With the material below, print exactly the lines between the line holding "[PET-OMat-S (machine-learned potential)]" and the line holding "[PBE] Li6PBi in", inclusive. Add nothing else.

▶ **RECORD EXTRACTS**:

************

LDA predicts that orthorhombic TiNbMoGa (Cmm2) has a calculated electronic band gap of 0.0 eV.
DD-PBE0+SOC gives Ba2LaTaO6 (P21/c) a calculated electronic band gap of 5.7 eV.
First-principles data

Formula	Symmetry	System	Method	Volume [Å³/atom]
LiYTe2	R3m	-	r2SCAN+D3(BJ)	36.3
CaAg2In	Fm-3m	pressurized to 6 GPa	PET-MAD-S 1.6 (machine-learned potential)	19.7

DFT results

* FeScTaO5 in P4/nmm, #129: r2SCAN+U E_f -2.77 eV atom⁻¹
* SrTa3O4 in P4mm: r²SCAN E_f -2.48 eV atom⁻¹
* BiSi2O4 in P2221: r2SCAN+rVV10 E_f -2.57 eV atom⁻¹
* SrLa2Al2CrO9 in I4/mmm, #139: HSE06 E_f -3.10 eV atom⁻¹
* TaMo4C in P4/nmm, #129: r²SCAN E_f -0.24 eV atom⁻¹
* Cs2AgAlAs2 in P4_2/m, #84: r2SCAN+rVV10 E_f -0.57 eV atom⁻¹
* FePdSb4 in P2_1/c, #14: r2SCAN+rVV10 E_f -0.09 eV atom⁻¹
* RbSiNH4F14 in I-4: r²SCAN E_f -1.88 eV atom⁻¹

[PET-OMat-S (machine-learned potential)] Ir2Cu in I4/mcm: cell volume per atom = 13.9 Å³/atom
[PBE] FeNi3B2 in Fmm2, +0.75% biaxial strain in the (100) plane: electronic DOS in a window of about ±0.2 eV centered on the Fermi energy = 0.808 states/eV per atom, spin polarisation in the vicinity of the Fermi level = -28.82 %, maximum spin magnetic moment on a single atom = 1.943 μB, strain energy per atom = 1.222 meV atom⁻¹, half-trace of the in-plane stress tensor (compression negative) = 2.884 GPa
[PBE+D3(BJ)] NbSbBr in P3m1: volumetric mass density = 7.080 g/cc, mean distance to the closest neighbouring atom = 2.742 Å, unit cell dimension a = 3.243 Å, lattice constant c = 7.584 Å, ⟨d⟩ from the Sb site to its 3 NNs = 2.966 Å
[PBE] Li6PBi in P-6m2, +1.5% biaxial strain in the (0001) plane, other dimensions held: calculated bandgap energy = 0.32 eV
Computed values

The (1 0 0) surface plane of Al6Os2Ni3 [Immm, No. 71] (spin-unpolarized) was studied in r²SCAN, where its surface energy equals 2.0 J/m2.

Within r²SCAN, the (1 1 0) surface plane of tetragonal chromium monoboride is found to have a surface energy of 2.9 J/m2.

The (0 0 1) surface plane of SnIrTi6O [Pmn21, No. 31] was studied in PBEsol, where its surface energy equals 1.9 J/m2.

Within r²SCAN, the (100) surface of Cs2HfO3 [Cmcm] is found to have a surface energy of 0.3 J/m2.

Within PBEsol, the (311) surface of Ti2WNi [Fm-3m] (no spin) is found to have a surface energy of 2.8 J/m2.

Within r²SCAN, the (2 1 1) surface plane of TaHfBaNaO6 [F-43m, No. 216] is found to have a surface energy of 1.4 J/m2.

The (10-11) surface of ZrSn2O6 [P-31m] was studied in r²SCAN, where its surface energy equals 1.2 J/m2.

The (130) surface of LaLuSe3 [Cmcm] was studied in r2SCAN+rVV10, where its surface energy equals 0.7 J/m2.

The (021) surface of Pb2PdSn3O12 [Cmmm] was studied in r2SCAN+rVV10 (remark: may be polar), where its surface energy equals 1.6 J/m2.

Within r²SCAN, the (01-12) surface of RbBa2Pt8 [R3m] is found to have a surface energy of 1.0 J/m2.

The (1 1 0) surface plane of ordered Sr0.75Ca0.25O2 [I4/mcm, No. 140] was studied in r²SCAN, where its surface energy equals 0.7 J/m2.

Within r²SCAN, the (2 1 0) surface plane of In7AgY8O24 [P-1, No. 2] is found to have a surface energy of 1.2 J/m2.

DFT results

Crystal  Case  Theory  Remark  log10 k_f(200 °C) in s⁻¹  log10 k_f(300 °C) in s⁻¹  log10 k_f(400 °C) in s⁻¹  log10(s_r) at 300 °C, with s_r the reactive sticking coefficient without blocking by the layer
the reaction Mo((CH3)3CN)2(N(CH3)2)2* → Mo((CH3)3CN)2(CH3NCH2)(N(CH3)2)* + H* on Mo(110) precovered with 4.6 NH per nm²  1.75 nm² cell  harmonic transition-state theory on optB88-vdW//rev-vdW-DF2  the same calculation in rev-vdW-DF2 missed its lab check on clean surfaces' barriers; may be too fast, as any rise to the separated fragments isn't counted  9.4  10.1  10.6  0.0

Calculated properties

At the MS-PBEl level, TiMn2Fe5 intermetallic (I4/mmm) (remark: doubtful) shows a DOS near E_F (about ±0.2 eV) of 0.753 states/eV per atom, a spin polarization near the Fermi level of 11.40 % and a maximum local spin moment of 1.845 Bohr magnetons.
According to HSE06+D3, CO2 (P42/mnm) (at 1 GPa) (remark: without LO-TO splitting) has a highest phonon wavenumber at q = 0 (without LO–TO splitting) of 2434 cm^-1. Experiment gives CO2 (alpha-CO2 (cubic), Pa-3) a highest zone-centre phonon of 2344 cm⁻¹ (film, 65 K, infrared transmission spectroscopy).
At the r2SCAN meta-GGA level, TaRhCoPt intermetallic (Pmmm) shows a volume per atom of 14.1 Å^3/atom.
According to DFT (PBEsol), cobalt gold nitride (Co3AuN) (P-4m2) (remark: not the ground state) has a ΔE_f of 0.01 eV/atom.
At the PET-OMAD-S (machine-learned potential) level, ZrPd6Ga (Amm2) (+1% biaxial strain in the (001) plane) shows a strain-induced change in total energy of 2.842 meV atom⁻¹ and a mean in-plane stress (negative in compression) of 2.992 GPa.
At the WC level, brannerite-type zinc metavanadate (under biaxial strain of +3% in the (010) plane) shows a calculated band gap of 2.35 eV. As measured, unstrained ZnV2O6 (C2/m) has a band gap of 2.09 eV (powder, diffuse reflectance).
At the HSE06 hybrid DFT level, In5GaSb6 (C222) shows a calculated E_g (direct) of 0.271 eV.
According to WC, aluminum tin telluride (Al2SnTe) (I-42d) (in the Al2SnSe lattice) has a m_h* (harmonic average over directions) of 0.313 mₑ.
According to HSEsol, magnesium platinum palladium antimonide (MgPt4PdSb) (P4/mmm) (under biaxial strain of -1.5% in the (001) plane) has a DOS near E_F (about ±0.2 eV) of 0.248 states/eV per atom.
At the HSE06 hybrid DFT level, barium strontium indium arsenide (Ba2SrIn2As4) (C2/m) (under biaxial strain of +0.8% in the (001) plane) shows a calculated band gap of 0.73 eV.
At the vdW-DF3-opt1 level, Sc4PdPt2Ga intermetallic (R-3m) shows a DOS near E_F (about ±0.2 eV) of 0.604 states/eV per atom.
According to PET-OMAD-S (machine-learned potential), In2AlP2As (P3m1) (under biaxial strain of -1.6% in the (0001) plane) has a volume per atom of 24.0 Å^3/atom.
According to rVV10, UAu2 intermetallic (Cmcm) (remark: doubtful: it includes the strain energy of another functional's geometry) has a ΔE_f of -0.14 eV/atom.
At the r2SCAN meta-GGA level, In2Sn7 intermetallic (P-31m) (under biaxial strain of -0.5% in the (0001) plane) shows a strain perpendicular to the (0001) plane of 0.312 %.
According to EAM (force field), Fe5Pt6Pd intermetallic (Cmmm) has a softest optical mode frequency at q = 0 (negative if unstable) of 73.82 cm^-1.
According to HSE06 hybrid DFT, Ru2As3Bi (Pm) has a calculated band gap of 0.45 eV.
According to r2SCAN meta-GGA, C (carbon) (C2/m) ([100] axis strained uniaxially by -1%) has a volume per atom of 6.0 Å^3/atom. Experiment gives unstrained C (Fd-3m) a volume of 5.67 Å³/atom (diffraction).
At the SevenNet-l3i5 (machine-learned potential) level, Na2TlPS4 (I-42m) shows a volume per atom of 25.8 Å^3/atom.
According to rVV10, Mn5Ga2Al intermetallic (I4/mmm) (remark: not the ground state) has a softest optical mode frequency at q = 0 (negative if unstable) of 156.9 cm^-1.
According to HSE06 hybrid DFT, Na2PtC6N6 (P-31m) (+1% biaxial strain in the (0001) plane) has a calculated band gap of 7.27 eV.
At the mTASK level, AlB4N5 (Imm2) shows an electron band mass of 0.36 mₑ.
According to TM, KBr3 (potassium tribromide) (R-3m) has a volume per atom of 45.5 Å^3/atom.
At the GFN1-xTB (tight binding) level, B7N3As2Sb2 (R3m) shows a DOS near E_F (about ±0.4 eV) of 0.088 states/eV per atom.
At the DFT-LDA level, C7H7NO2Te4 (P21/c) shows a calculated E_g (direct) of 0.792 eV.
Calculated properties

SrReO3 (P63mc, #186) by MACE-MPA-0 (machine-learned potential) (remark: doubtful: it relaxed to a cell whose proportions differ from the given one's by over 8%) => elastic constant C11 29.22 GPa, elastic constant C12 145.7 GPa, elastic constant C13 31.42 GPa, elastic constant C33 213.2 GPa, elastic constant C44 -3.16 GPa
trilithium arsenide (Li3As) (Fm-3m, #225) by SCAN (remark: doubtful: the result may have an error that comes from the set-up or the analysis) => elastic constant C11 101.7 GPa, elastic constant C12 43.53 GPa, elastic constant C44 -46.21 GPa
Mg4WSiO8 (P3m1) by PET-OMat-S (machine-learned potential) => elastic constant C11 110.7 GPa, elastic constant C12 99.04 GPa, elastic constant C13 62.35 GPa, elastic constant C33 287.2 GPa, elastic constant C44 -47.32 GPa
ScZnInC2 (P-4m2, #115) by MACE-MPA-0 (machine-learned potential) => elastic constant C11 135.3 GPa, elastic constant C12 81.73 GPa, elastic constant C13 61.69 GPa, elastic constant C33 186.6 GPa, elastic constant C44 -81.92 GPa
Sn2N2S (P63/mmc, #194) by PET-OMAD-S (machine-learned potential) (remark: doubtful: the cell is unstable against strain in DFT) => elastic constant C11 165.2 GPa, elastic constant C12 169.0 GPa, elastic constant C13 100.8 GPa, elastic constant C33 169.5 GPa, elastic constant C44 -16.44 GPa
AlB2-type calcium disilicide (P6/mmm, #191) by PET-OMAD-S (machine-learned potential) (remark: doubtful: the cell is unstable against strain in DFT) => elastic constant C11 96.75 GPa, elastic constant C12 98.94 GPa, elastic constant C13 21.79 GPa, elastic constant C33 97.06 GPa, elastic constant C44 37.57 GPa
Sr3Mo2O9 (R-3c, #167) by PET-MAD-S 1.6 (machine-learned potential) => elastic constant C11 169.7 GPa, elastic constant C12 66.61 GPa, elastic constant C13 30.47 GPa, elastic constant C33 150.0 GPa, elastic constant C44 -19.52 GPa
CdRuPSb (R3m, #160) by PET-OMAD-S (machine-learned potential) => elastic constant C11 64.69 GPa, elastic constant C12 168.9 GPa, elastic constant C13 42.19 GPa, elastic constant C33 73.83 GPa, elastic constant C44 -218.8 GPa
AlCu (Pm-3m, #221), at the lattice parameters of TiCu by PET-OMAD-S (machine-learned potential) => elastic constant C11 68.76 GPa, elastic constant C12 85.87 GPa, elastic constant C44 37.98 GPa
CdSnSe2 (P-4m2, #115) by MACE-MPA-0 (machine-learned potential) (remark: doubtful: the cell is unstable against strain in DFT) => elastic constant C11 34.67 GPa, elastic constant C12 24.31 GPa, elastic constant C13 27.56 GPa, elastic constant C33 35.92 GPa, elastic constant C44 -28.55 GPa
In (Pm-3m) by PET-OMat-S (machine-learned potential) => elastic constant C11 73.37 GPa, elastic constant C12 4.42 GPa, elastic constant C44 -8.37 GPa
elemental cadmium (Cd) (R-3m, #166) by PET-MAD-S 1.6 (machine-learned potential) => elastic constant C11 62.06 GPa, elastic constant C12 52.51 GPa, elastic constant C13 37.24 GPa, elastic constant C33 43.87 GPa, elastic constant C44 -8.90 GPa
CdPbSeTe (P3m1) by MACE-MPA-0 (machine-learned potential) => elastic constant C11 36.39 GPa, elastic constant C12 19.47 GPa, elastic constant C13 19.58 GPa, elastic constant C33 45.68 GPa, elastic constant C44 -0.07 GPa
CsAlH4 (I-4m2) by MACE-MPA-0 (machine-learned potential) => elastic constant C11 11.20 GPa, elastic constant C12 18.95 GPa, elastic constant C13 8.75 GPa, elastic constant C33 15.85 GPa, elastic constant C44 -0.34 GPa
Ti3Mo (Fm-3m, #225) by MACE-MPA-0 (machine-learned potential) => elastic constant C11 106.1 GPa, elastic constant C12 109.4 GPa, elastic constant C44 9.01 GPa
MgCd2Cu3O6 (P3m1, #156) by MACE-MPA-0 (machine-learned potential) => elastic constant C11 116.9 GPa, elastic constant C12 123.5 GPa, elastic constant C13 81.84 GPa, elastic constant C33 153.8 GPa, elastic constant C44 13.05 GPa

************

▶ **EXPECTED ANSWER**:
[PET-OMat-S (machine-learned potential)] Ir2Cu in I4/mcm: cell volume per atom = 13.9 Å³/atom
[PBE] FeNi3B2 in Fmm2, +0.75% biaxial strain in the (100) plane: electronic DOS in a window of about ±0.2 eV centered on the Fermi energy = 0.808 states/eV per atom, spin polarisation in the vicinity of the Fermi level = -28.82 %, maximum spin magnetic moment on a single atom = 1.943 μB, strain energy per atom = 1.222 meV atom⁻¹, half-trace of the in-plane stress tensor (compression negative) = 2.884 GPa
[PBE+D3(BJ)] NbSbBr in P3m1: volumetric mass density = 7.080 g/cc, mean distance to the closest neighbouring atom = 2.742 Å, unit cell dimension a = 3.243 Å, lattice constant c = 7.584 Å, ⟨d⟩ from the Sb site to its 3 NNs = 2.966 Å
[PBE] Li6PBi in P-6m2, +1.5% biaxial strain in the (0001) plane, other dimensions held: calculated bandgap energy = 0.32 eV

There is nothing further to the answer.